*PROBLEM REQUIREMENTS:*
Return every line of the listing below, unchanged, from its first line to the line holding "At the r2SCAN +", that line included.
-- DATASET ENTRIES follows --
Simulation summary

compound, symmetry, functional, formation energy per atom [eV atom⁻¹]
NbRh, P4/mmm, GGA-PBE, -0.43
lithium tin tungsten oxide (Li2SnWO6), "R3, #146", vdW-DF-cx, -2.15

DFT results

With r2SCAN, we obtain for Hf3S4 [#176] a magnetic moment of 0.0 μB/atom. With r2SCAN+rVV10, we obtain for BC18OF15 [#2] a density of 2.17 g/cm³, an energy above competing phases of 417 meV/atom and a cohesive energy of 5.47 eV/atom. With r2SCAN+rVV10, we obtain for PtHfS4 [P-3m1] a formation energy of -1.1 eV/atom. With r2SCAN, we obtain for CaAu3Al7 (10-11) [#167] a surface energy of 1.2 J/m2.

Calculated properties

## (100)-oriented Ti<sub>2</sub>Mo<sub>2</sub>CN surface (I-4m2), 4.2 Å film
DFT-LDA results
DOS within ~0.2 eV of E<sub>F</sub>: 0.814 states/eV per atom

First-principles data

At the r2SCAN + T-matrix and Boltzmann transport level, Zn on Ga's site in beta-Ga2O3 (C2/m) (tetrahedral Ga site, charge -1, no free-carrier scattering, 1e20 defects/cm³) (remark: this method missed its lab check on dopants that give free carriers; the defect's scattering is probably a little low; the longest shear waves are probably too slow) shows an average defect scattering rate of 1 THz phonons from the force-constant difference alone of 0.086 ns⁻¹.

According to r2SCAN + T-matrix and Boltzmann transport, Er on Si's site in 4H-SiC (P63mc) (4H polytype, quasi-cubic (k) Si site, charge -1, no free-carrier scattering, 1e20 defects/cm³) (remark: this method missed its lab check on dopants that give free carriers; the defect's scattering is probably a little low) has an average defect scattering rate of 2 THz phonons from the force-constant difference alone of 0.41 ns⁻¹, an average defect scattering rate of 3 THz phonons from the force-constant difference alone of 2.6 ns⁻¹, an average defect scattering rate of 4 THz phonons from the force-constant difference alone of 13 ns⁻¹, an average defect scattering rate of 6 THz phonons from the force-constant difference alone of 290 ns⁻¹, an average defect scattering rate of 8 THz phonons from the force-constant difference alone of 120 ns⁻¹ and an average defect scattering rate of 12 THz phonons from the force-constant difference alone of 50 ns⁻¹.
Computed values

GdRu2Si(130) [Cmcm, orthorhombic] | DFT-r2SCAN | workfunction: 3.75 eV
Cu24Al7Te [Pm-3m], (110) surface | DFT-r2SCAN | workfunction: 4.33 eV
HgSnBi2 [Pmmn], (001) surface | r2SCAN+rVV10 | workfunction: 4.32 eV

| compound | symmetry | system | method | remark | result | experimental value |
|---|---|---|---|---|---|---|
| Ga2AlPAs2 | P3m1 | - | PBE0@PBE | - | computed lowest direct band-gap energy E_dir 2.238 eV | - |
| Hf2CN | P4/mmm | on the lattice of Ti2CN | SevenNet-l3i5 (machine-learned potential) | - | Voigt–Reuss–Hill shear modulus 254.8 GPa; VRH-averaged elastic modulus E 661.6 GPa; C11 866.0 GPa; C12 522.8 GPa; C13 233.3 GPa; C33 1207 GPa | - |
| Ba3 O7 Zr2 | No. 139 | - | PBE | - | formation energy per atom -3.17 eV atom⁻¹ | - |
| orthorhombic LaInO3 | Pnma | - | PBE | - | electron effective mass 0.48 m₀ | - |
| Ti2IrPtSi4 | Pm | -1.5% biaxial strain in the (100) plane | LDA | - | average DOS within approximately ±0.2 eV of the Fermi level 0.399 states/eV per atom; strain-induced change in total energy 6.385 meV/atom; mean in-plane normal stress in the tension-positive convention -4.975 GPa | - |
| ordered ZrGe0.5Si0.5O4 | No. 82 | +0.8% strain applied along the [100] axis | rigid-ion Morse (force field) | - | V/N 10.3 A^3/atom | - |
| Ga2AlAsSb2 | P3m1 | +0.5% biaxial strain in the (0001) plane | PBEsol | - | strain-induced change in total energy 0.503 meV/atom; mean in-plane normal stress in the tension-positive convention 0.598 GPa | - |
| Nb2CN | P4/nmm | +1.5% uniaxial strain along [001] | PBE | - | a 3.134 angstrom; lattice parameter c 9.085 angstrom; ρ_calc 7.882 g/cc; mean nearest-neighbour (NN) spacing 2.213 angstrom; distance from nitrogen to the closest atom in its first coordination shell 2.218 angstrom; longest N–neighbour distance in the first coordination sphere 2.333 angstrom | - |
| Hf1 Ni1 O3 | No. 161 | at the lattice parameters of NiTiO3 | PBEsol | doubtful | electron effective mass 3.55 m₀ | - |
| O4 Si1 Zr1 | No. 115 | - | PBE | - | computed band-gap energy 2.08 eV | O4 Si1 Zr1 (amorphous): band gap 6.0 eV |
| murashkoite (FeP) | - | -1% equibiaxial strain in (001) | PBE | doubtful | average DOS within approximately ±0.2 eV of the Fermi level 0.221 states/eV per atom; strain-induced change in total energy 2.905 meV/atom | - |
| rock-salt ZrC | No. 225 | +4.5% strain applied along the [001] axis | PBE | - | average DOS within approximately ±0.2 eV of the Fermi level 0.156 states/eV per atom; ⟨vF⟩ 5.527 10⁵ m/s; strain-induced change in total energy 29.49 meV/atom; uniaxial stress (+ tensile, − compressive) 15.06 GPa | - |
| cubic BaZrO3 | Pm-3m | - | WC | - | V/N 14.7 A^3/atom | volume 14.73 Å³/atom (diffraction) |
| Ni9Al2Ge | P4/mmm | +2.25% biaxial strain in the (100) plane | LDA | - | magnetic moment 0.07 μ_B/atom | - |
| Cr3FeSi4 | R3 | +3.6% biaxial strain in the (0001) plane, other dimensions held | MACE-MPA-0 (machine-learned potential) | - | strain-induced change in total energy 40.42 meV/atom; mean in-plane normal stress in the tension-positive convention 13.74 GPa | - |
| Fe1 Pt1 | No. 221 | - | PBE | not the ground state | V/N 14.3 A^3/atom | Fe1 Pt1 (P4/mmm): volume 13.80 Å³/atom (diffraction) |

Simulation summary

CsTi4Ru4Os6Al4As2 [I4/mmm]; DFT-r2SCAN; shear modulus 61 GPa; Young's modulus 153 GPa
NiGe2 [Cmce]; DFT-r2SCAN; calculated density 7.62 g/cm3; E$_{hull}$ (compound itself excluded from the hull) 89 meV/atom; crystal binding energy relative to isolated atoms 4.22 eV/atom; density of states at the Fermi level 0.37 per eV per atom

DFT results

| Compound | Symmetry | System | Method | Remark | Result |
|---|---|---|---|---|---|
| tetragonal AlBa2 | I4/mmm | neutral Al vacancy defect (VAl), 27 atoms/cell | HSE06 hybrid DFT | - | density of states within about 0.4 eV of the Fermi energy 0.788 states/eV per atom |
| Rb2AsP2 | Fmmm | neutral P-on-As antisite, 50-atom cell | DFT-LDA | - | theoretical largest gap near E_F 0.391 eV; theoretical E_gap (HOMO-LUMO) 0.391 eV |
| cubic Al4Mn3O12Y | Im-3 | - | HSE06 hybrid DFT | not the ground state | theoretical largest gap near E_F 4.249 eV; theoretical E_gap (HOMO-LUMO) 4.249 eV; maximum site-projected spin moment 3.829 μB |
| Ti4GeSi | P4/mcc | (101) surface, 7.7 Å film | r2SCAN+SOC | - | density of states within about 0.2 eV of the Fermi energy 0.818 states/eV per atom |
| monoclinic Bi2GaSbTe6 | Pm | - | HSE06 hybrid DFT | doubtful: it includes the strain energy of another functional's geometry | formation enthalpy -0.20 eV atom⁻¹ |
| orthorhombic Al3NiTi | Cmcm | - | MACE-MPA-0 (machine-learned potential) | doubtful: it relaxed to a cell whose proportions differ from the given one's by over 8% | polycrystalline shear wave velocity 3.097 km s⁻¹; Debye temperature derived from elastic moduli 423.1 K |
| (010) monoclinic Si surface | P2_1/m | 3.8 Å film with H-terminated surfaces | HLE16 | - | valence band maximum below the vacuum level 6.96 eV |
| (110) tetragonal OSeZn2 surface | I-42d | 5.4 Å thick layer | HSE06 hybrid DFT | - | theoretical lowest direct band-gap energy E_dir 2.735 eV |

Calculated properties

Calculations on TaNbN₂Cl₂ (space group Pmm2, no. 25) with r2SCAN+rVV10 yield an energy of formation of -1.4 eV/atom.

With HSE06+D3, we obtain for PS (space group C2/m) a theoretical band gap of 1.4 eV.

Calculations on RbLiZnSe₂ (space group P3m1, no. 156) with r2SCAN+rVV10 yield a difference 1/ε∞ − 1/ε0 behind the cooling of 0.0941.

With r2SCAN meta-GGA, we obtain for LaAgO₂ (space group P2₁/c, no. 14) a density-of-states mass of the electrons of 0.80 mₑ, an electron mass in the lightest direction of 0.70 mₑ, an electron mass in the heaviest direction of 1.03 mₑ, an electrons' distance to the next band at their edge of 1.83 eV, a density-of-states mass of the holes of 1.28 mₑ and a hole mass in the lightest direction of 0.77 mₑ.

With HSE06 hybrid DFT, we obtain for Sb₂BrClF₄ (space group Pm, no. 6) a theoretical least direct gap of 5.26 eV.

Calculations on 2H-LiNbSe₂ (space group P6₃/mmc, no. 194) with r2SCAN+rVV10 yield an energy of formation of -1.3 eV/atom.

Calculations on SrAl4 (space group I4/mmm) with r2SCAN meta-GGA yield a share of sunlight that a flat surface absorbs of 40 %, a plasmonic quality −ε1/ε2 at 555 nm of 0.00, a reflectance at 555 nm of 58 %, a transmittance of daylight through a film 10 nm thick of 13 %, a contrast of the reflectance between polarisations at 555 nm of 2 points and a ratio of the second-greatest to the greatest of the three principal plasma energies of 1.

Calculations on Y₂(CN₂)₃ (yttrium carbodiimide) (space group C2/m, no. 12) with HSE06 hybrid DFT yield a theoretical least direct gap of 3.79 eV.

Task: estimate the r2SCAN result for CuNbS3 (Pnma).
Answer: stiffness coefficient c44 20.4 GPa, stiffness coefficient c55 33.5 GPa and stiffness coefficient c66 22.4 GPa

Q: What does r2SCAN give for Y₂CrC₂ (C2/m, monoclinic)?
A: The stiffness coefficient c46 is -9.6 GPa.

Task: estimate the r2SCAN+rVV10 result for vacancy-ordered double perovskite Cs₂TeCl₆ (Fm3̄m, cubic).
Answer: stiffness coefficient c11 24.3 GPa, stiffness coefficient c12 11.5 GPa and stiffness coefficient c44 11.0 GPa

Task: estimate the r2SCAN result for Ca3Ag4Al4 (I-43m).
Answer: stiffness coefficient c11 99.5 GPa, stiffness coefficient c12 42.4 GPa and stiffness coefficient c44 12.2 GPa

Task: estimate the r2SCAN+U result for Cu₂MnSbO₄ (P3̄m1, trigonal) (remark: elastically unstable).
Answer: stiffness coefficient c11 95.2 GPa, stiffness coefficient c12 93.9 GPa, stiffness coefficient c13 111 GPa, stiffness coefficient c33 301 GPa, stiffness coefficient c44 14.8 GPa and stiffness coefficient c14 8.2 GPa

Q: What does r2SCAN+rVV10 give for Au₂SeBr₃ (P1̄, triclinic)?
A: The stiffness coefficient c24 is 0.1 GPa, the stiffness coefficient c25 is -2.7 GPa, the stiffness coefficient c26 is -2.2 GPa, the stiffness coefficient c34 is 7.7 GPa, the stiffness coefficient c35 is -4.7 GPa and the stiffness coefficient c36 is -3.5 GPa.

Q: What does r2SCAN give for MgAl₂Si₆O₁₆ (P1, triclinic)?
A: The stiffness coefficient c11 is 112 GPa, the stiffness coefficient c12 is 26.3 GPa, the stiffness coefficient c13 is 30.4 GPa, the stiffness coefficient c22 is 93.8 GPa, the stiffness coefficient c23 is 16.7 GPa and the stiffness coefficient c33 is 66.8 GPa.

Task: estimate the r2SCAN result for LaCoN₃ (P1̄, triclinic).
Answer: stiffness coefficient c44 32.8 GPa, stiffness coefficient c55 26.6 GPa, stiffness coefficient c66 33.3 GPa, stiffness coefficient c14 16.4 GPa, stiffness coefficient c15 4.1 GPa and stiffness coefficient c16 -2.9 GPa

Computed values

LAK on r²SCAN geometries predicts that an In atom (with a share of the trapped electrons; neighbours O at 2.07, 2.11 and 2.12 Å; nearest metal In at 2.77 Å; 1.46 Å from the defect) at an O vacancy (charge 0; the missing O was bonded to 3 In and 1 Zn; nearest metals In at 1.5 Å, In at 2.0 Å, Zn at 2.8 Å, In at 2.8 Å and In at 3.3 Å) in InGaZnO4 in a low-density amorphous state at 5.24 g/cm³ (remark: such values missed their lab check, which had only other elements; a learned potential made the glass) has a ¹¹⁵In NQCC (C_Q) of 248 MHz and an asymmetry η_Q of the quadrupole coupling tensor of 0.37.

HSE06 on r²SCAN geometries predicts that an In atom (with a share of the trapped electrons; neighbours O at 2.14, 2.28 and 2.31 Å; nearest metal In at 3.00 Å; 2.92 Å from the defect) at an O vacancy holding one H (charge -1; as H on metal; the missing O was bonded to 4 In; nearest metals In at 1.9 Å, In at 2.4 Å, In at 2.7 Å, In at 2.9 Å and In at 3.5 Å) in amorphous In-Ga-Zn oxide (In:Ga:Zn = 2:1:1) (remark: such values missed their lab check, which had only other elements; a learned potential made the glass; it may ionize in a larger cell; metals trap two of the electrons, and in HSE06 such forms are almost never as stable as charge +1) has a ¹¹⁵In NQCC (C_Q) of -302 MHz and an asymmetry η_Q of the quadrupole coupling tensor of 0.81.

- Mg4PBr5 (P-62m), (10-10) surface, 6.8 Å film: DFT (PBE) ionization potential 5.8 eV
- ordered Ge0.5Si0.5O2 (Cmmm): PBE0@PBE theoretical band gap 5.8 eV
- ordered Ge0.5Si2.5N4 (Pm), neutral silicon monovacancy (site 1 of 5), 28-atom supercell, referenced to the pure elements: DFT (PBEsol) defect formation enthalpy ΔHf 11.8 eV
- cobalt monogermanide (Pm-3m), (1 1 0) slab, 12.2 Å thin film: DFT (PBEsol) near-Fermi-level density of states (DOS, window half-width ≈ 0.2 eV) 0.649 states/eV per atom, electron spin polarization in an energy window around EF -5.42 %, highest spin magnetic moment among all atomic sites 0.692 μ_B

1. scandium cadmium oxide Sc$_3$CdO (Pm$\bar{3}$m), (111) slab: DFT-r2SCAN E$_{surf}$ 1.48 J m⁻²
2. strontium aluminum silicide SrAl$_2$Si$_2$ (I4/mmm), (001) slab: DFT-r2SCAN E$_{surf}$ 0.56 J m⁻²
3. half-Heusler YNiSb, (110) slab, without spin polarization: DFT-r2SCAN E$_{surf}$ 1.36 J m⁻²
4. K2Hf3Se6 (C2/m), (001) surface, another cut: DFT-PBE E$_{surf}$ 0.42 J m⁻²
5. Th$_3$Sn$_2$ intermetallic (P4/mbm), (201) slab: DFT-PBE E$_{surf}$ 1.09 J m⁻²
6. V$_2$ReTc intermetallic (Fm$\bar{3}$m), (111) slab: r²SCAN+rVV10 E$_{surf}$ 3.92 J m⁻²
7. Hf2IrPt5 (P-62m), (21-30) surface: DFT-r2SCAN E$_{surf}$ 2.29 J m⁻²
8. LiGaSi$_2$N$_4$ (Pm), (201) slab: DFT-r2SCAN E$_{surf}$ 1.86 J m⁻²
9. magnesium indium fluoride MgInF$_3$ (Pm$\bar{3}$m), (100) slab: r²SCAN+rVV10 E$_{surf}$ 0.50 J m⁻²
10. fluorite-type PtAl$_2$, (331) slab: DFT-r2SCAN E$_{surf}$ 1.49 J m⁻²
11. LaMg2Ge2 (P4/mmm), (110) surface: DFT-r2SCAN E$_{surf}$ 1.00 J m⁻²
12. Ba$_2$RhIr$_3$ intermetallic (R$\bar{3}$m), (10$\bar{1}$1) slab, different surface termination: DFT-r2SCAN E$_{surf}$ 0.91 J m⁻²
13. LiPt2Al (Fm-3m), (111) surface: DFT-r2SCAN E$_{surf}$ 1.51 J m⁻²
14. praseodymium iron cobalt silicide Pr$_2$FeCoSi$_6$ (P4mm), (112) slab, without spin polarization: DFT-r2SCAN E$_{surf}$ 1.38 J m⁻²
15. Cs$_2$KPd$_2$ intermetallic (R$\bar{3}$), (10$\bar{1}$1) slab, different surface termination: DFT-r2SCAN (remark: may be polar) E$_{surf}$ 0.20 J m⁻²
16. BaAg$_2$Al$_2$ intermetallic (I4/mmm), (103) slab: DFT-PBE E$_{surf}$ 0.66 J m⁻²
17. lanthanum nickel nitride La$_4$NiN (Cmcm), (010) slab, without spin polarization: DFT-r2SCAN E$_{surf}$ 0.58 J m⁻²
18. ThCr2Si2-type BaPd$_2$As$_2$ (I4/mmm), (101) slab: DFT-r2SCAN E$_{surf}$ 0.62 J m⁻²
19. tantalum arsenide TaAs (I4$_1$md), (103) slab: r²SCAN+rVV10 E$_{surf}$ 2.34 J m⁻²
20. RbPd$_5$ intermetallic (P6/mmm), (10$\bar{1}$0) slab, different surface termination: DFT-PBE E$_{surf}$ 0.81 J m⁻²
21. Sc3TiAs4 (Pm-3m), (100) surface: r²SCAN+rVV10 E$_{surf}$ 0.86 J m⁻²
22. Th$_{10}$Sn$_7$ intermetallic (P$\bar{3}$1m), (0001) slab: DFT-PBE E$_{surf}$ 1.04 J m⁻²
23. LaIr (P4/mmm), (101) surface: r²SCAN+rVV10 E$_{surf}$ 1.13 J m⁻²
24. cesium copper selenide CsCu$_2$Se$_2$ (I4/mmm), (103) slab: DFT-PBE E$_{surf}$ 0.16 J m⁻²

First-principles data

According to r2SCAN+rVV10, P6₃/mmc MoSe₂(0001) deposited on Fm3̄m HgF₂(111) has a work of separation of 0.43 J/m², a shortest distance across of 2.90 Å and an interface dipole of -1.24 eV. According to r2SCAN+rVV10, R-3c TeO3(01-12) on Fdd2 PtF4(010) has a work of separation of 1.09 J/m², a shortest distance across of 1.96 Å and an interface dipole of -1.94 eV.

First-principles data

Compound; Space group; System; Functional; Remark; Result
MgHgSi2P4; I-4; -; r²SCAN; -; "G_H 41.93 GPa; Young's modulus (Voigt–Reuss–Hill average) 107.7 GPa; c11 126.3 GPa; c12 60.29 GPa; c13 66.37 GPa"
Ba2CoSn; R3m; -; PET-OMat-S (machine-learned potential); -; "c11 34.09 GPa; c12 19.74 GPa; c13 -0.46 GPa; c33 -2.12 GPa; c44 -0.79 GPa"
LiNiP; P4/nmm; -; r²SCAN; -; room-temperature resistivity 35.6 μΩ-cm
In2SnF4; I4/mmm; at the lattice parameters of In2PbF4; rVV10; without LO-TO splitting; top zone-centre optical mode 310 1/cm
PdPtAuCu2; Cm; under an applied pressure of 5 GPa; PET-OMat-S (machine-learned potential); -; softest optical mode frequency at q = 0 (negative if unstable) 96.61 1/cm
YZnAsO; P4/nmm; -; PET-MAD-S 1.6 (machine-learned potential); -; atomic volume 17.3 Å³/atom
Cd2Au3Si; R-3m; at the lattice parameters of Cd2Ni3Si; PBEsol; -; N(E) within ~0.2 eV of E_F 0.173 states/eV per atom
NaGaAs; C2/m; shear strain of +2.25% between the [001] and [010] directions; PET-MAD-S 1.6 (machine-learned potential); -; softest optical mode frequency at q = 0 (negative if unstable) 84.03 1/cm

Calculated properties

At the DFT-r2SCAN level, Mn3CdS4 (space group P-43m, cubic) shows a ρ of 3.76 g/cc, a ΔE vs. competing phases of 13 meV atom⁻¹ and a cohesion energy of 3.85 eV atom⁻¹.
According to DFT-r2SCAN, Sn13Nb (space group P4/m, tetragonal) has a ρ of 7.03 g/cc, a ΔE vs. competing phases of 120 meV atom⁻¹, a cohesion energy of 3.39 eV atom⁻¹ and a density of states at the Fermi level of 0.47 per eV per atom.
According to DFT-r2SCAN, Ti3GdCaN5 (space group R3m, rhombohedral) has a bulk modulus K of 218 GPa.
At the r2SCAN+rVV10 level, Rb2S (space group P-62m, hexagonal) shows a ρ of 3.30 g/cc, a ΔE vs. competing phases of 5 meV atom⁻¹ and a cohesion energy of 2.80 eV atom⁻¹. Experiment gives Rb2S (Fm-3m) a density of 2.912 g/cm³ (given as specific gravity) and a cohesive energy of 192 kcal/mol, or 2.78 eV per atom (298 K).
According to DFT-PBE, OsZrSi (space group Pnma, orthorhombic) has a shear modulus of 102 GPa and an E of 263 GPa.
At the DFT-HSE06 level, BaPbF6 (space group R-3m) shows a magnetic moment per atom of 0.00 μ_B/atom.
At the r2SCAN+U, Reuss's bound at 300 K level, CsCrC2O6 (space group R-3, rhombohedral) shows a K_R (300 K, r2SCAN+U) of 52.7 GPa.
According to PBEsol, at 300 K with vibrations, GaZnPt (space group F-43m, cubic) has a finite-temperature volume V at 300 K (DFT-PBEsol, vibrations included) of 17.20 Å^3/atom.
At the r2SCAN+rVV10 level, InPO4·H2O (space group P-1, triclinic) shows a ΔH_f of -1.91 eV atom⁻¹.
According to r2SCANh, Ti3Mg3Lu10O24 (space group P-1, triclinic) has a calculated band gap of 4.02 eV.
At the r2SCAN+rVV10 level, NaPd2AlO6 (space group P-31m) shows an atomic volume of 12.9 Å^3/atom.
At the DFT-r2SCAN level, InHf2C MAX phase shows a ρ of 11.42 g/cc, a ΔE vs. competing phases of -54 meV atom⁻¹, a cohesion energy of 6.50 eV atom⁻¹ and a density of states at the Fermi level of 0.23 per eV per atom. Experimentally, it has a density of 11.57 g/cm³ (theoretical density from lattice parameters).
Calculated properties

r²SCAN gives FeAg2NaO3 in #136 a net magnetic moment of 0.00 μB/atom. LDA predicts that TiCrCN in #160 (-3% isotropic strain within the (0001) plane) (remark: doubtful) has a net magnetic moment of 0.00 μB/atom. r²SCAN predicts that Ag2NiPd in #47 (-0.8% isotropic strain within the (010) plane) has a net magnetic moment of 0.20 μB/atom. PBEsol+U predicts that ZnCoTe2 in #115 (+1.5% isotropic strain within the (001) plane) has a net magnetic moment of 0.00 μB/atom. PBE predicts that an ultrathin sheet of MnBr2 has a net magnetic moment of 1.67 μB/atom. PBE predicts that VZrF6 in #225 has a net magnetic moment of 0.38 μB/atom. PBEsol predicts that rutile VO2 in P42/mnm has a net magnetic moment of 0.33 μB/atom. WC gives FeSb in #194 (magnetic moments reversed on every other (0001) plane) a net magnetic moment of 0.00 μB/atom. r²SCAN gives TbAs in Fm-3m (remark: doubtful: the cell isn't fully relaxed) a net magnetic moment of 3.00 μB/atom. LAK gives CaCu5-type Co5Gd (uniaxial strain ∥ [0001]: -4.5%, transverse dimensions constant) a net magnetic moment of 2.53 μB/atom. Experimentally, unstrained Co5Gd (CaCu5 type, P6/mmm) has a saturation moment per atom of 0.267 μB. LAK predicts that FeCrBr4 in #8 has a net magnetic moment of 1.33 μB/atom. PBEsol predicts that CaCu5-type Co5La (+2.4% isotropic strain within the (11-20) plane) has a net magnetic moment of 1.13 μB/atom. Experimentally, unstrained Co5La (CaCu5 type, P6/mmm) has a saturation moment per atom of 1.18 μB. PBE gives FePd3 in Pm-3m (on the lattice of FeCo3) a net magnetic moment of 0.96 μB/atom. Experiment gives unstrained FePd3 (phase not stated) a saturation moment per atom of 1.09 μB (atomically ordered, extrapolated to 0 K and infinite field, magnetic induction). PBE gives FeNi in #187 (strained +4.5% in shear between [1-100] and [0001]) a net magnetic moment of 1.55 μB/atom. Experimentally, unstrained Fe0.5Ni0.5 (alloy, Fm-3m) has a saturation moment per atom of 1.65 μB (magnetisation). PBE predicts that tau-AlMn in #123 has a net magnetic moment of 1.17 μB/atom. r²SCAN predicts that Cr2YCsO6 in #123 has a net magnetic moment of 0.40 μB/atom. AM05 predicts that Cu3Co5 in #187 (-2.4% isotropic strain within the (0001) plane) has a net magnetic moment of 1.00 μB/atom. PBE predicts that PtFe3Na3O8 in #166 (lattice parameters set to Na3Fe3NiO8 values) has a net magnetic moment of 0.94 μB/atom. PBE predicts that FeLiP2O7 in #4 (uniaxial strain ∥ [001]: -3%, transverse dimensions constant) (remark: not the ground state) has a net magnetic moment of 0.45 μB/atom. PBE gives ZnMnCl2Br2 in #12 (lattice parameters set to MnNiCl2Br2 values) a net magnetic moment of 0.83 μB/atom. r²SCAN0 gives CoCl2 in #12 (remark: not the ground state) a net magnetic moment of 0.00 μB/atom. r²SCAN gives Mg2Ta2VO8 in C2/c a net magnetic moment of 0.00 μB/atom. PBE gives BiPd2Fe3As in #227 a net magnetic moment of 1.10 μB/atom. PBEsol predicts that CrKO2 in #12 (-1% isotropic strain within the (100) plane) has a net magnetic moment of 0.00 μB/atom.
| Compound | Space group | System | Method | Result | experimental value |
|---|---|---|---|---|---|
| CoFe | Pm-3m, #221 | - | r2SCAN meta-GGA | DOS near E_F (about ±0.2 eV) 0.363 states/eV per atom; mean carrier speed at the Fermi energy 5.722 10⁵ m/s; spin polarization near E_F -23.65 %; largest on-site spin moment 3.047 Bohr magnetons | ordered moment 2.9 μB (for Fe) |
| Heusler LuCu2In | - | applied [110]–[001] shear of +0.75% | GGA-PBEsol | DOS near E_F (about ±0.2 eV) 0.329 states/eV per atom; mean carrier speed at the Fermi energy 7.231 10⁵ m/s; strain-induced change in total energy 0.165 meV/atom; shearing stress (τ) 0.445 GPa | - |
-- DATASET ENTRIES concluded --
*RESPONSE TO THE EXERCISE:*
Simulation summary

compound, symmetry, functional, formation energy per atom [eV atom⁻¹]
NbRh, P4/mmm, GGA-PBE, -0.43
lithium tin tungsten oxide (Li2SnWO6), "R3, #146", vdW-DF-cx, -2.15

DFT results

With r2SCAN, we obtain for Hf3S4 [#176] a magnetic moment of 0.0 μB/atom. With r2SCAN+rVV10, we obtain for BC18OF15 [#2] a density of 2.17 g/cm³, an energy above competing phases of 417 meV/atom and a cohesive energy of 5.47 eV/atom. With r2SCAN+rVV10, we obtain for PtHfS4 [P-3m1] a formation energy of -1.1 eV/atom. With r2SCAN, we obtain for CaAu3Al7 (10-11) [#167] a surface energy of 1.2 J/m2.

Calculated properties

## (100)-oriented Ti<sub>2</sub>Mo<sub>2</sub>CN surface (I-4m2), 4.2 Å film
DFT-LDA results
DOS within ~0.2 eV of E<sub>F</sub>: 0.814 states/eV per atom

First-principles data

At the r2SCAN + T-matrix and Boltzmann transport level, Zn on Ga's site in beta-Ga2O3 (C2/m) (tetrahedral Ga site, charge -1, no free-carrier scattering, 1e20 defects/cm³) (remark: this method missed its lab check on dopants that give free carriers; the defect's scattering is probably a little low; the longest shear waves are probably too slow) shows an average defect scattering rate of 1 THz phonons from the force-constant difference alone of 0.086 ns⁻¹.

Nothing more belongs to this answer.